### Brief:
What does the passage below say on these points?
1. Which book is the writer entering in the "Dear Lucky Agent" contest?
2. How does Needle Magazine bill itself?
3. What is the length limit for flash stories inspired by the photo prompt at Dark Valentine?

[Provided passage Boundary: Start]

Tuesday, May 25, 2010

Wish me luck!

I'm entering the fifth annual Guide to Literary Agents' "Dear Lucky Agent" contest with the first 200 words of my YA sf book Frontier Town. The 200-word cut-off is kind of unnerving. I found myself wanting to add just a few more sentences from that all-important first chapter.

The contest is for completed manuscripts in the sci fi or fantasy genres, so if you have a ms sitting around, why not enter? The contest closes on Wednesday, the 26th, so you still have a little more time. The top three winners snag a critique of their opening pages and the attention of the agent judge!

Monday, May 24, 2010

Needle Magazine is Here


And it looks fabulous.

They bill themselves as a "magazine of noir," so that's right up my alley. It's a print magazine, available here.

Long-time supporter and friend Cormac Brown is among the authors in the premiere issue which makes me happy.

Sunday, May 23, 2010

Through a Lens Darkly

I always enjoy photo story prompts, so we've put another one up at Dark Valentine. We're looking for flash (under 1000 words) inspired by the photo. Here's all the info.

We don't pay for the stories published on the site but Dark Valentine is a paying market for stories published in the magazine. Our first issue will be available in mere weeks, but we're open for submissions to issue #2 now. Here's a link to our guidelines. Dark Valentine is looking for any sort of dark fiction--you pick the genre.

[Provided passage Boundary: End]
[Source material Boundary: Start]

At the DFT (PBEsol) level, Ge3SeTe2 (space group P3m1) shows a volume per atom of 24.6 Å^3/atom.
Calculated properties

Crystal, Space group, Case, expt., Functional, Remark, Result
Ge4Si11C, Cm, "neutral Ge vacancy (site 2 of 4), 32-atom cell, from the pure elements", -, DFT-r2SCAN, -, formation energy 2.98 eV
MoPd₂, #71, -, -, DFT-r2SCAN, -, volume 14.9 Å³/atom
Zr₂Ti₄NbN₇, #71, "Ti-site Mn (site 1 of 2), 12.5% Mn", -, DFT-HSE06, -, density of states within about 0.4 eV of the Fermi level 0.287 states/eV per atom; spin polarisation near the Fermi level -1.58 %; net spin moment of the cell 4.542 μB; largest spin moment on one atom 4.187 μB
TiO₂-II (110), -, 7.0 Å film, "TiO2 (rutile, P42/mnm): mean surface energy 2.2 J/m² (calorimetry)", DFT-HSE06, -, surface energy 0.86 J/m2
MoPt₃Cu₂ (110), #123, 11.7 Å film, -, DFT-PBEsol, -, density of states within about 0.2 eV of the Fermi level 0.801 states/eV per atom
chalcopyrite CdGeP₂, #122, "Ge-site Ta, 1 in 8", -, DFT-r2SCAN, -, theoretical gap between filled and empty levels 0.195 eV
W₃RuIr₂ (110), #123, 7.8 Å film, -, DFT-r2SCAN, -, theoretical band gap 0.00 eV
Ba₃SrNb₂O₉, #164, "Nb-site Cr, 1 in 4", -, r²SCAN+rVV10, -, net spin moment of the cell 1 μB; largest spin moment on one atom 1.005 μB
K₂CdPbO₄, #10, "neutral H in an interstitial position, 32-atom cell, from the pure elements", -, DFT-r2SCAN, -, formation energy 0.04 eV
Sc₂InAlC, #123, -, -, DFT-HSE06, -, bulk modulus 111 GPa
GeSbTe₃, -, "Ge-site As in a sheet, 25% As", -, DFT-r2SCAN, doubtful, density of states within about 0.4 eV of the Fermi level 0.433 states/eV per atom
ScAgSn, P63mc, "(10-10) surface, 15.8 Å film", -, DFT-HSE06, doubtful: it includes the strain energy of another functional's geometry, surface energy 1.32 J/m2
Sc₄Zn, #139, -, -, DFT-PBEsol, -, formation energy -0.12 eV/atom
Ca2PtAu, P4/mmm, "(110) surface, 7.4 Å film", -, optB88-vdW, doubtful, density of states within about 0.2 eV of the Fermi level 0.325 states/eV per atom
TlInAl₂Po₄, #97, -, -, r²SCAN0, doubtful: it includes the strain energy of another functional's geometry, energy of mixing from TlAlPo2 and InAlPo2 in the I4/mcm structure 1.182 meV/atom
ordered Mg₀.₂₅Cd₀.₅Zn₀.₂₅O, #8, -, -, SevenNet-l3i5 (machine-learned potential), -, shear modulus (Hill average) 28.00 GPa; Young's modulus (Hill average) 77.18 GPa; Poisson's ratio (Hill average) 0.378
MoNi2Si2, P4/mbm, "Sb substituting for Si, 1 in 12", -, DFT (LDA), doubtful: it includes the strain energy of another functional's geometry, substitution energy 2.71 eV
AgCuSb, #129, -, -, DFT-PBEsol, without LO-TO splitting, highest zone-center phonon frequency 178 cm-1
ordered Mg₀.₂₅Zn₀.₇₅O, -, "slab cut parallel to the (100) plane, about 11 Å thick, with Sn for the outermost Zn", -, DFT-r2SCAN, -, ionization energy 4.76 eV
Ga3Al4N7, Cm, "Fe substituting for Ga (site 3 of 3), 1 in 6", -, DFT-r2SCAN, -, net spin moment of the cell 5 μB; largest spin moment on one atom 3.717 μB
TiVN (11-20), #156, 8.7 Å film, -, optB88-vdW, -, density of states within about 0.2 eV of the Fermi level 0.647 states/eV per atom; spin polarisation near the Fermi level 9.57 %; largest spin moment on one atom 0.865 μB
GaAl₂As₃ (10-10), #186, 6.9 Å film, -, DFT-PBEsol, -, ionization energy 5.25 eV
TaNb₂MoS₈, #187, -, -, HSE06+D3(BJ), -, density of states within about 0.4 eV of the Fermi level 0.197 states/eV per atom; spin polarisation near the Fermi level -60.21 %; largest spin moment on one atom 0.561 μB
ordered In₀.₇₅Ga₀.₂₅P₀.₂₅Sb₀.₇₅ (010), #8, 4.4 Å film, -, DFT-HSE06, -, electron affinity 3.48 eV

[Source material Boundary: End]

### Answer:
1. Frontier Town.
2. As a "magazine of noir."
3. Under 1000 words.